_Problem_
Nothing in the records may be dropped or altered when you repeat them.
** Extracted entries follows **
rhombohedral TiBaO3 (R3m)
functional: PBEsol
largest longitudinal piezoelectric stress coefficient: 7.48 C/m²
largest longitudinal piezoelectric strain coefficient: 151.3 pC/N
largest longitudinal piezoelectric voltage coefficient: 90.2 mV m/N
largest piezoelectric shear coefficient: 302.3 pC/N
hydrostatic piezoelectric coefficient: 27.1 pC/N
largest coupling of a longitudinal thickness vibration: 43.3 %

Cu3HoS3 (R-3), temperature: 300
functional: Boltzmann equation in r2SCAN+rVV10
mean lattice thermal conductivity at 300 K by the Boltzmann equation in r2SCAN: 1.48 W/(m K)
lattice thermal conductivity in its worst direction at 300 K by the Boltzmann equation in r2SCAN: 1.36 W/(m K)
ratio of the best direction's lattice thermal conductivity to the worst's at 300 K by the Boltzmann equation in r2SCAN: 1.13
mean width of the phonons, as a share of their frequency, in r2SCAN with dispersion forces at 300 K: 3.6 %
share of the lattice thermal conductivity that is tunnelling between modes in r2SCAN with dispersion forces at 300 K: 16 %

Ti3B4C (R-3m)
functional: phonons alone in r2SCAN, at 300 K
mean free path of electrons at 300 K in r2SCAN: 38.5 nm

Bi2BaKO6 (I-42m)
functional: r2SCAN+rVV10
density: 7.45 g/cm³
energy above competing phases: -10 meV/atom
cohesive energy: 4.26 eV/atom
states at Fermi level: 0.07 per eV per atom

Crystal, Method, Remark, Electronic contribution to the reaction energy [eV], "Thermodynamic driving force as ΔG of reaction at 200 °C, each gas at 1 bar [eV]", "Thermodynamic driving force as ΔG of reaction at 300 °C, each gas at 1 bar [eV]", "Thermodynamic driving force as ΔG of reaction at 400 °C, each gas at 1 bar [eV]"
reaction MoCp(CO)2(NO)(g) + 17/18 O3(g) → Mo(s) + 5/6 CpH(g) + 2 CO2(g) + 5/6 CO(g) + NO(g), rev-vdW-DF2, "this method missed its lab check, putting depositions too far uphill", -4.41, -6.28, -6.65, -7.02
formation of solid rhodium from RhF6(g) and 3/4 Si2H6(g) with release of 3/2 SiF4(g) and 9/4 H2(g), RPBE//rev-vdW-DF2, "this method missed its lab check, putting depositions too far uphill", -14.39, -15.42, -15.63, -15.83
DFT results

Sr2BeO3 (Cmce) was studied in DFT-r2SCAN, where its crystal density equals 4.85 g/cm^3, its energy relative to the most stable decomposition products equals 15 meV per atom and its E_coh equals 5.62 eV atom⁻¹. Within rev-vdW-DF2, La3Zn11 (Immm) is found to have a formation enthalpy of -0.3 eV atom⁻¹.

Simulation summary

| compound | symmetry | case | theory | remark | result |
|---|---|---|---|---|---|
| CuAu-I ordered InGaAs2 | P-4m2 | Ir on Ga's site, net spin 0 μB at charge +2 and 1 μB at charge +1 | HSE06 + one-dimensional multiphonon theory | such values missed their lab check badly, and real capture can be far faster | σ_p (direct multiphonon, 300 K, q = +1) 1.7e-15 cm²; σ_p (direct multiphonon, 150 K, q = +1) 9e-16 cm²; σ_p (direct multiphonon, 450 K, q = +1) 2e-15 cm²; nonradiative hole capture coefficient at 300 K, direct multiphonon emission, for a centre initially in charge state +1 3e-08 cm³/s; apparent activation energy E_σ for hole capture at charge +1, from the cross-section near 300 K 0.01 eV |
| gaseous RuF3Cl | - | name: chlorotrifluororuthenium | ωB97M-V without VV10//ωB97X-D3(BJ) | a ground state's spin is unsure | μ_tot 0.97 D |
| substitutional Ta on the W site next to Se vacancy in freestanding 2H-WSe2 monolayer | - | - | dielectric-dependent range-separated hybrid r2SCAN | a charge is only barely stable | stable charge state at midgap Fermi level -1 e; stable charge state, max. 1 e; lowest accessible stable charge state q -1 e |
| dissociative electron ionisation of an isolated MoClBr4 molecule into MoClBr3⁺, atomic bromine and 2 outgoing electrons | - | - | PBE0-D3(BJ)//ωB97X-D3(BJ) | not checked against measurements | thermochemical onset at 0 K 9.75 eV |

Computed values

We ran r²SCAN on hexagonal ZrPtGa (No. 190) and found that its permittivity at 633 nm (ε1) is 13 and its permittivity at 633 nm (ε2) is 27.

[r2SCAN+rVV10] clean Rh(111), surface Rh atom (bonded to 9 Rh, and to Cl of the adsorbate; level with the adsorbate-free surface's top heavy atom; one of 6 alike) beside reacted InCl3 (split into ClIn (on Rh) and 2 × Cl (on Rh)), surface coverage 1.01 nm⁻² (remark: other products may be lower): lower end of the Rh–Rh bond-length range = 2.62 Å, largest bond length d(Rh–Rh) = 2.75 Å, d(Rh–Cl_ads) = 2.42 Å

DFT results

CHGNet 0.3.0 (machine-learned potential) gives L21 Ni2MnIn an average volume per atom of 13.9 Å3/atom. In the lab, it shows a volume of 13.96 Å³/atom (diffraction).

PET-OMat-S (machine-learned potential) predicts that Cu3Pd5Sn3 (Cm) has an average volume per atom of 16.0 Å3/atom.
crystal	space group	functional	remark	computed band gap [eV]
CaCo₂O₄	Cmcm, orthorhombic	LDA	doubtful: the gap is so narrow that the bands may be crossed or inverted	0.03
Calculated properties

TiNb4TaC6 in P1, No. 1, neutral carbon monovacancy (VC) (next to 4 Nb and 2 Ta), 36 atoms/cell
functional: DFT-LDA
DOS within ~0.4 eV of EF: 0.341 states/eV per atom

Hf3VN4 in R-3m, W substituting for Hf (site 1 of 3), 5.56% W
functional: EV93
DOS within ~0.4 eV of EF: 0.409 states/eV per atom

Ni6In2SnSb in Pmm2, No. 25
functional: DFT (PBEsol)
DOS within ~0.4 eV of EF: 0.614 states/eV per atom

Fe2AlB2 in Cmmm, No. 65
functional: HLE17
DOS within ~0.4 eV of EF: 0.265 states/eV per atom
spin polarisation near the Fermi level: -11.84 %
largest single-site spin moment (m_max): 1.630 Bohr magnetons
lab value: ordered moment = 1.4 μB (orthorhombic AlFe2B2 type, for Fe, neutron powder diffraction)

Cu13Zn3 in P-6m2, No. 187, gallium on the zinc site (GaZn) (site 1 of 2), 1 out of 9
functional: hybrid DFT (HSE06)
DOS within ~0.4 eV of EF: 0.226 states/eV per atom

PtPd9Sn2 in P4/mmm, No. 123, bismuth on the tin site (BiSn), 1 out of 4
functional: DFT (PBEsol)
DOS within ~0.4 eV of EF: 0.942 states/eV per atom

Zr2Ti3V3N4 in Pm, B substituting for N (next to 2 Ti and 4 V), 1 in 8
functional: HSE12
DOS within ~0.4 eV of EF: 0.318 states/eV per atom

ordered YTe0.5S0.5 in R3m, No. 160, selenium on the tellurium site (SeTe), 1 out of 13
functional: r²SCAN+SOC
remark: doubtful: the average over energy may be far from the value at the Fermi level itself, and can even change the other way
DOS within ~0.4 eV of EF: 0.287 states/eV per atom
** End of Extracted entries **
_Solution to this problem_
rhombohedral TiBaO3 (R3m)
functional: PBEsol
largest longitudinal piezoelectric stress coefficient: 7.48 C/m²
largest longitudinal piezoelectric strain coefficient: 151.3 pC/N
largest longitudinal piezoelectric voltage coefficient: 90.2 mV m/N
largest piezoelectric shear coefficient: 302.3 pC/N
hydrostatic piezoelectric coefficient: 27.1 pC/N
largest coupling of a longitudinal thickness vibration: 43.3 %

Cu3HoS3 (R-3), temperature: 300
functional: Boltzmann equation in r2SCAN+rVV10
mean lattice thermal conductivity at 300 K by the Boltzmann equation in r2SCAN: 1.48 W/(m K)
lattice thermal conductivity in its worst direction at 300 K by the Boltzmann equation in r2SCAN: 1.36 W/(m K)
ratio of the best direction's lattice thermal conductivity to the worst's at 300 K by the Boltzmann equation in r2SCAN: 1.13
mean width of the phonons, as a share of their frequency, in r2SCAN with dispersion forces at 300 K: 3.6 %
share of the lattice thermal conductivity that is tunnelling between modes in r2SCAN with dispersion forces at 300 K: 16 %

Ti3B4C (R-3m)
functional: phonons alone in r2SCAN, at 300 K
mean free path of electrons at 300 K in r2SCAN: 38.5 nm

Bi2BaKO6 (I-42m)
functional: r2SCAN+rVV10
density: 7.45 g/cm³
energy above competing phases: -10 meV/atom
cohesive energy: 4.26 eV/atom
states at Fermi level: 0.07 per eV per atom

Crystal, Method, Remark, Electronic contribution to the reaction energy [eV], "Thermodynamic driving force as ΔG of reaction at 200 °C, each gas at 1 bar [eV]", "Thermodynamic driving force as ΔG of reaction at 300 °C, each gas at 1 bar [eV]", "Thermodynamic driving force as ΔG of reaction at 400 °C, each gas at 1 bar [eV]"
reaction MoCp(CO)2(NO)(g) + 17/18 O3(g) → Mo(s) + 5/6 CpH(g) + 2 CO2(g) + 5/6 CO(g) + NO(g), rev-vdW-DF2, "this method missed its lab check, putting depositions too far uphill", -4.41, -6.28, -6.65, -7.02
formation of solid rhodium from RhF6(g) and 3/4 Si2H6(g) with release of 3/2 SiF4(g) and 9/4 H2(g), RPBE//rev-vdW-DF2, "this method missed its lab check, putting depositions too far uphill", -14.39, -15.42, -15.63, -15.83
DFT results

Sr2BeO3 (Cmce) was studied in DFT-r2SCAN, where its crystal density equals 4.85 g/cm^3, its energy relative to the most stable decomposition products equals 15 meV per atom and its E_coh equals 5.62 eV atom⁻¹. Within rev-vdW-DF2, La3Zn11 (Immm) is found to have a formation enthalpy of -0.3 eV atom⁻¹.

Simulation summary

| compound | symmetry | case | theory | remark | result |
|---|---|---|---|---|---|
| CuAu-I ordered InGaAs2 | P-4m2 | Ir on Ga's site, net spin 0 μB at charge +2 and 1 μB at charge +1 | HSE06 + one-dimensional multiphonon theory | such values missed their lab check badly, and real capture can be far faster | σ_p (direct multiphonon, 300 K, q = +1) 1.7e-15 cm²; σ_p (direct multiphonon, 150 K, q = +1) 9e-16 cm²; σ_p (direct multiphonon, 450 K, q = +1) 2e-15 cm²; nonradiative hole capture coefficient at 300 K, direct multiphonon emission, for a centre initially in charge state +1 3e-08 cm³/s; apparent activation energy E_σ for hole capture at charge +1, from the cross-section near 300 K 0.01 eV |
| gaseous RuF3Cl | - | name: chlorotrifluororuthenium | ωB97M-V without VV10//ωB97X-D3(BJ) | a ground state's spin is unsure | μ_tot 0.97 D |
| substitutional Ta on the W site next to Se vacancy in freestanding 2H-WSe2 monolayer | - | - | dielectric-dependent range-separated hybrid r2SCAN | a charge is only barely stable | stable charge state at midgap Fermi level -1 e; stable charge state, max. 1 e; lowest accessible stable charge state q -1 e |
| dissociative electron ionisation of an isolated MoClBr4 molecule into MoClBr3⁺, atomic bromine and 2 outgoing electrons | - | - | PBE0-D3(BJ)//ωB97X-D3(BJ) | not checked against measurements | thermochemical onset at 0 K 9.75 eV |

Computed values

We ran r²SCAN on hexagonal ZrPtGa (No. 190) and found that its permittivity at 633 nm (ε1) is 13 and its permittivity at 633 nm (ε2) is 27.

[r2SCAN+rVV10] clean Rh(111), surface Rh atom (bonded to 9 Rh, and to Cl of the adsorbate; level with the adsorbate-free surface's top heavy atom; one of 6 alike) beside reacted InCl3 (split into ClIn (on Rh) and 2 × Cl (on Rh)), surface coverage 1.01 nm⁻² (remark: other products may be lower): lower end of the Rh–Rh bond-length range = 2.62 Å, largest bond length d(Rh–Rh) = 2.75 Å, d(Rh–Cl_ads) = 2.42 Å

DFT results

CHGNet 0.3.0 (machine-learned potential) gives L21 Ni2MnIn an average volume per atom of 13.9 Å3/atom. In the lab, it shows a volume of 13.96 Å³/atom (diffraction).

PET-OMat-S (machine-learned potential) predicts that Cu3Pd5Sn3 (Cm) has an average volume per atom of 16.0 Å3/atom.
crystal	space group	functional	remark	computed band gap [eV]
CaCo₂O₄	Cmcm, orthorhombic	LDA	doubtful: the gap is so narrow that the bands may be crossed or inverted	0.03
Calculated properties

TiNb4TaC6 in P1, No. 1, neutral carbon monovacancy (VC) (next to 4 Nb and 2 Ta), 36 atoms/cell
functional: DFT-LDA
DOS within ~0.4 eV of EF: 0.341 states/eV per atom

Hf3VN4 in R-3m, W substituting for Hf (site 1 of 3), 5.56% W
functional: EV93
DOS within ~0.4 eV of EF: 0.409 states/eV per atom

Ni6In2SnSb in Pmm2, No. 25
functional: DFT (PBEsol)
DOS within ~0.4 eV of EF: 0.614 states/eV per atom

Fe2AlB2 in Cmmm, No. 65
functional: HLE17
DOS within ~0.4 eV of EF: 0.265 states/eV per atom
spin polarisation near the Fermi level: -11.84 %
largest single-site spin moment (m_max): 1.630 Bohr magnetons
lab value: ordered moment = 1.4 μB (orthorhombic AlFe2B2 type, for Fe, neutron powder diffraction)

Cu13Zn3 in P-6m2, No. 187, gallium on the zinc site (GaZn) (site 1 of 2), 1 out of 9
functional: hybrid DFT (HSE06)
DOS within ~0.4 eV of EF: 0.226 states/eV per atom

PtPd9Sn2 in P4/mmm, No. 123, bismuth on the tin site (BiSn), 1 out of 4
functional: DFT (PBEsol)
DOS within ~0.4 eV of EF: 0.942 states/eV per atom

Zr2Ti3V3N4 in Pm, B substituting for N (next to 2 Ti and 4 V), 1 in 8
functional: HSE12
DOS within ~0.4 eV of EF: 0.318 states/eV per atom

ordered YTe0.5S0.5 in R3m, No. 160, selenium on the tellurium site (SeTe), 1 out of 13
functional: r²SCAN+SOC
remark: doubtful: the average over energy may be far from the value at the Fermi level itself, and can even change the other way
DOS within ~0.4 eV of EF: 0.287 states/eV per atom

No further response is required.